In a dynamic world and market, it is assumed that any company or business must be constantly changing to adapt to the specific needs that customers can present at any given time.

This constant change is what makes it necessary to have an active policy of change management within the company.

Traditionally, change management has been understood as the transition from an original state, in which the company is before the change, to a definitive state, in which the company finds itself after the change. The aim of change management is to make the change with agility, adapting to the needs of the market, and at the same time in the most gentle and simple way for the workers, to avoid altering their attitude towards their work and optimizing their adaptation.

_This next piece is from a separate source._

Compound, Case, Theory, Remark, Adsorption energy E_ads (negative = exothermic) [eV]
HfCl4 on Mo(110) bearing a (2×1) half layer of O at threefold sites, "molecular adsorption, coverage 0.89 nm⁻²", RPA@PBEsol//r²SCAN+rVV10, "not checked against measurements; at best metastable, as a reacted form is lower in r2SCAN+rVV10", -2.30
Computed values

At the transition-state theory on optB88-vdW//r2SCAN+rVV10 level, the reaction Hf(NMe2)4 → C8H23HfN4* + H* (by C-H scission; Hf(NMe2)4 = tetrakis(dimethylamido)hafnium) at a full inhibitor layer of CF3COOH (bound by CF3COOH → C2OF3* + O* + ½ H2; 3.4 per nm²) on clean W(110) surface (surface cell area 1.48 nm², p = 10 Pa) (remark: not checked against measurements; a product has no bond to the surface, and might desorb; from a constrained structure, not a true saddle; with estimated vibrations) shows a base-10 logarithm of the reverse rate coefficient in s⁻¹ at 250 °C of 9.4. At the transition-state theory on optB88-vdW//r2SCAN+rVV10 level, the reaction O-H* + Hf(MeCp)2Me2 → O-Hf(MeCp)2Me* + CH4 (Hf(MeCp)2Me2 = dimethylbis(methylcyclopentadienyl)hafnium) on amorphous Al2O3 with 7.2 OH per 100 Å² of surface (surface cell area 2.22 nm², p = 10 Pa) (remark: r2SCAN+rVV10 missed its lab check on sticking probabilities; one patch of a glass that a learned potential made; the slab has a lower form) shows a base-10 logarithm of the reverse rate coefficient in s⁻¹ at 250 °C of -9.4 and a log10 of the reaction probability per surface collision at 250 °C of 0.0.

At present, there is a new, more dynamic concept of change management, which involves a gradual, transitional change from one working system to another on an ongoing basis. It is assumed that there will never be a perfect match between work methodologies and market needs, so it becomes necessary to be in permanent change.

According to this second, more modern concept, the change management of the company aims to detect the directions of the market and direct the methodologies of work towards them.

Communication strategy

Communication is the vehicle that allows people and companies to be contacted. Good communication is necessary to successfully implement any work strategy.

In the case of change management, ensuring efficient communication channels between the different services, departments and personnel involved is an essential condition for the change to take place effectively.

Therefore, in addition to adequately clarifying the change management, it is necessary to decide the communication systems that will allow it to be applied properly.

Company culture

A company is like a living being formed from the sum of all the people who constitute it. Therefore, it has its own personality, its own internal culture, and is formed by the employees' attitudes, values, behavioural norms and the illusion and hope for the future that they all have.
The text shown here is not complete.